But higher inflation could push rates to break out
Average mortgage rates continued to hold steady for the week ending April 12, according to the Primary Mortgage Market Survey released by Freddie Mac.
The 30-year fixed-rate mortgage averaged 4.42%, with an average 0.4 point, increasing slightly from the previous average of 4.4%. A year ago at this time, the mortgage averaged 4.08%.
Rates for the 15-year fixed-rate mortgage averaged 3.87%, with an average 0.4 point, unchanged from the previous survey. The average rate marks an increase from the same week in 2017, which recorded a 3.34% average.
The average rate for the 5-year Treasury-indexed hybrid adjustable-rate mortgage (ARM) inched down to 3.61% from 3.62%. The mortgage had an average 0.3 point. The 5-year ARM averaged 3.18% in the same period last year.

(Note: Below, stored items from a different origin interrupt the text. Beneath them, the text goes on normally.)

α-cristobalite SiO2(101) with 4.9 single silanols per nm², band of the bend of CH bonded to two C and Hf (mixed with the C-C stretch of CH bonded to two C and Hf; O-C stretch of CH3 bonded to O; the 2nd highest in wavenumber of 5 such; 6 modes per cell) at the reacting site after the step O-H* + Hf(MeCp)2Me(OMe) → O-Hf(MeCp)2(OMe)* + CH4, 1.6 nm² cell
functional: PBEsol
remark: such values missed their lab check in r2SCAN+rVV10; the product may have lower forms
intensity-weighted harmonic frequency ΣI_iω_i/ΣI_i: 1047 cm^-1

HfZrO₄ (space group Pc), Sr_Hf-C_O complex, polar orthorhombic phase, Hf and Zr in alternate (001) planes, charge +4, at a 3-fold site of O, C1 symmetry, local vibrational mode: the 4th highest of 5
functional: r2SCAN
remark: its lab check passed, but had no case like this; the structure changed as it relaxed
harmonic vibrational wavenumber: 857 cm^-1
harmonic frequency with ¹³C substituted for ¹²C at the defect C atom: 835 cm^-1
Au3AgNi2 in P4/mmm
functional: EAM (force field)
remark: without LO-TO splitting
highest phonon wavenumber at q = 0 (without LO–TO splitting): 205 cm⁻¹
{"compound": "MgZrCoPt", "space_group": "F-43m", "method": "r2SCAN meta-GGA", "shortest Mg–Co bond length [Å]": 2.77, "shortest Mg–Pt bond length [Å]": 2.77, "shortest Zr–Co bond length [Å]": 2.77}
{"compound": "YCu3Rh4O12", "space_group": "Im-3, cubic", "method": "r2SCAN meta-GGA", "shortest Cu–O bond length [Å]": 1.88, "shortest Rh–O bond length [Å]": 2.00, "shortest Y–O bond length [Å]": 2.56}
{"compound": "C16H14N4NiO6S4", "space_group": "P-1, triclinic", "method": "r2SCAN+rVV10", "shortest O–H bond length [Å]": 0.99, "shortest N–H bond length [Å]": 1.04, "shortest C–H bond length [Å]": 1.08, "shortest C–O bond length [Å]": 1.23, "shortest C–N bond length [Å]": 1.28, "closest C–C contact distance [Å]": 1.37}
{"compound": "MnZr6Cl15", "space_group": "Im-3m, cubic", "method": "r2SCAN+rVV10", "shortest Mn–Zr bond length [Å]": 2.45, "shortest Zr–Cl bond length [Å]": 2.55}
{"compound": "La6Ga2Sn", "space_group": "Immm, orthorhombic", "method": "r2SCAN meta-GGA", "closest Ga–Ga contact distance [Å]": 2.58, "shortest La–Ga bond length [Å]": 3.10, "shortest La–Sn bond length [Å]": 3.35}
{"compound": "Sc8Fe2In", "space_group": "Imm2, orthorhombic", "method": "r2SCAN meta-GGA", "shortest Sc–Fe bond length [Å]": 2.55, "shortest Sc–In bond length [Å]": 2.86}
{"compound": "RbKSnSe2S", "space_group": "P-1", "method": "r2SCAN+rVV10", "shortest Sn–S bond length [Å]": 2.47, "shortest Sn–Se bond length [Å]": 2.47, "shortest K–Se bond length [Å]": 3.25, "shortest Rb–Se bond length [Å]": 3.44}
{"compound": "ScMoCr4", "space_group": "F-43m, cubic", "method": "r2SCAN meta-GGA", "closest Cr–Cr contact distance [Å]": 2.43, "shortest Mo–Cr bond length [Å]": 2.86, "shortest Sc–Cr bond length [Å]": 2.86}
{"compound": "Nd2GdAuO6", "space_group": "P-1, triclinic", "method": "r2SCAN meta-GGA", "shortest Au–O bond length [Å]": 2.00, "shortest Nd–O bond length [Å]": 2.32, "shortest Gd–O bond length [Å]": 2.33}
{"compound": "FeNi6As", "space_group": "P4/mmm, tetragonal", "method": "r2SCAN meta-GGA", "shortest Fe–Ni bond length [Å]": 2.48, "closest Ni–Ni contact distance [Å]": 2.48, "shortest Ni–As bond length [Å]": 2.50}
{"compound": "RbV(SO4)2", "space_group": "R-3, rhombohedral", "method": "r2SCAN+U", "shortest S–O bond length [Å]": 1.45, "shortest V–O bond length [Å]": 2.01, "shortest Rb–O bond length [Å]": 2.97}
{"compound": "Sc3CuGa3Ge2", "space_group": "P-62m, hexagonal", "method": "r2SCAN meta-GGA", "shortest Cu–Ga bond length [Å]": 2.54, "shortest Ga–Ge bond length [Å]": 2.62, "shortest Sc–Cu bond length [Å]": 2.70}
{"compound": "Rb2Cu2ScS4", "space_group": "C2/m, monoclinic", "method": "r2SCAN meta-GGA", "shortest Cu–S bond length [Å]": 2.31, "shortest Sc–S bond length [Å]": 2.60, "shortest Rb–S bond length [Å]": 3.32}
{"compound": "YCuGeTe3", "space_group": "Pnma, orthorhombic", "method": "r2SCAN+rVV10", "shortest Cu–Te bond length [Å]": 2.56, "shortest Cu–Ge bond length [Å]": 2.63, "shortest Y–Te bond length [Å]": 3.09}
{"compound": "Ba2YPt4Sn3", "space_group": "P-4m2", "method": "r2SCAN meta-GGA", "shortest Pt–Sn bond length [Å]": 2.70, "shortest Y–Pt bond length [Å]": 2.83, "shortest Ba–Pt bond length [Å]": 3.51}
{"compound": "Fe2Pt8Ag", "space_group": "C2/m", "method": "r2SCAN meta-GGA", "shortest Fe–Pt bond length [Å]": 2.63, "shortest Pt–Ag bond length [Å]": 2.77}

DFT results

We ran PET-OMAD-S (machine-learned potential) on ordered Ta1.5Nb0.5O5 (Pm) (+4.5% (100) biaxial strain, out-of-plane dimension fixed) and found that its strain energy is 85.47 meV atom⁻¹ and its mean in-plane stress (negative in compression) is 19.93 GPa. When NbRuB (P-62m) (-1.5% [11-20] uniaxial strain) is calculated with PBE (remark: doubtful), the strain energy is 3.036 meV atom⁻¹. When ordered In0.5Al0.125Ga0.375P0.75As0.25 (Pm) ((001)-plane biaxial strain: -0.8%) is calculated with SevenNet-l3i5 (machine-learned potential), the strain energy is 1.206 meV atom⁻¹ and the mean in-plane stress (negative in compression) is -0.995 GPa. When marcasite ferrous disulfide (Pnnm) (+2% (001) biaxial strain, out-of-plane dimension fixed) is calculated with PBE, the strain energy is 11.77 meV atom⁻¹ and the mean in-plane stress (negative in compression) is 6.816 GPa. We ran PBE on lanthanum lutetium oxide (P3m1) (+1.5% (0001) biaxial strain, out-of-plane dimension fixed) and found that its strain energy is 6.362 meV atom⁻¹ and its mean in-plane stress (negative in compression) is 4.789 GPa. When Co2WMoO8 (P2) (-3.6% uniaxial strain along [100], other dimensions held) is calculated with PET-OMat-S (machine-learned potential), the strain energy is 9.535 meV atom⁻¹ and the σ (uniaxial, tension positive) is -7.687 GPa. We ran PBEsol on HfZrNb2O8 (Pm) (+0.75% uniaxial strain along [001]) and found that its strain energy is 0.226 meV atom⁻¹ and its σ (uniaxial, tension positive) is 1.219 GPa. We ran PBEsol on ordered Hf0.5Ti0.5Ge (Pmma) ((001)-plane biaxial strain: +3.6%) (remark: doubtful) and found that its strain energy is 24.86 meV atom⁻¹.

According to harmonic transition-state theory on r2SCAN+rVV10//rev-vdW-DF2, the loss of one O atom from adsorbed MoOCl to the Mo(111) surface, leaving MoCl* and O* (remark: the same calculation in rev-vdW-DF2 missed its lab check on barriers) has a log10 of the forward rate constant in s⁻¹ at 200 °C of 4.0, a log10 of the forward rate constant in s⁻¹ at 300 °C of 5.5, a log10 of the forward rate constant in s⁻¹ at 400 °C of 6.7 and a log10 of the reverse rate coefficient in s⁻¹ per surface site at 300 °C, for unit coverages of the reacting species of 6.6. According to harmonic transition-state theory on rev-vdW-DF2, cyclo[CCHCHCHCHCH]* ⟶ cyclo[CCCHCHCHCH]* + H* on Al₃Ti(110) with Al termination (remark: this method missed its lab check on barriers) has a log10 of the forward rate constant in s⁻¹ at 200 °C of 5.6, a log10 of the forward rate constant in s⁻¹ at 300 °C of 6.8, a log10 of the forward rate constant in s⁻¹ at 400 °C of 7.7 and a log10 of the reverse rate coefficient in s⁻¹ per surface site at 300 °C, for unit coverages of the reacting species of 8.3.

“Mortgage rates have been holding steady over the past two months,” Freddie Mac Deputy Chief Economist Len Kiefer said. “The US weekly average 30-year fixed mortgage rate was 4.42% in this week’s survey. Rates have bounced around 4.4% since mid-February.”
Kiefer said rates could push higher in case the inflation rate continues to rise. He noted that the Consumer Price Index posted its largest 12-month increase in a year with a 2.4% gain over the 12 months ending in March. Additionally, Kiefer said the Federal Reserve’s Federal Open Market Committee is considering inflation indicators in determining the appropriate path for policy.
“If inflation continues to trend higher, we may see two or three more rate hikes from the Fed this year, and mortgage rates could follow,” Kiefer said. “For now, mortgage rates are still quite low by historical standards, helping to support homebuyer affordability as the spring homebuying season ramps up.”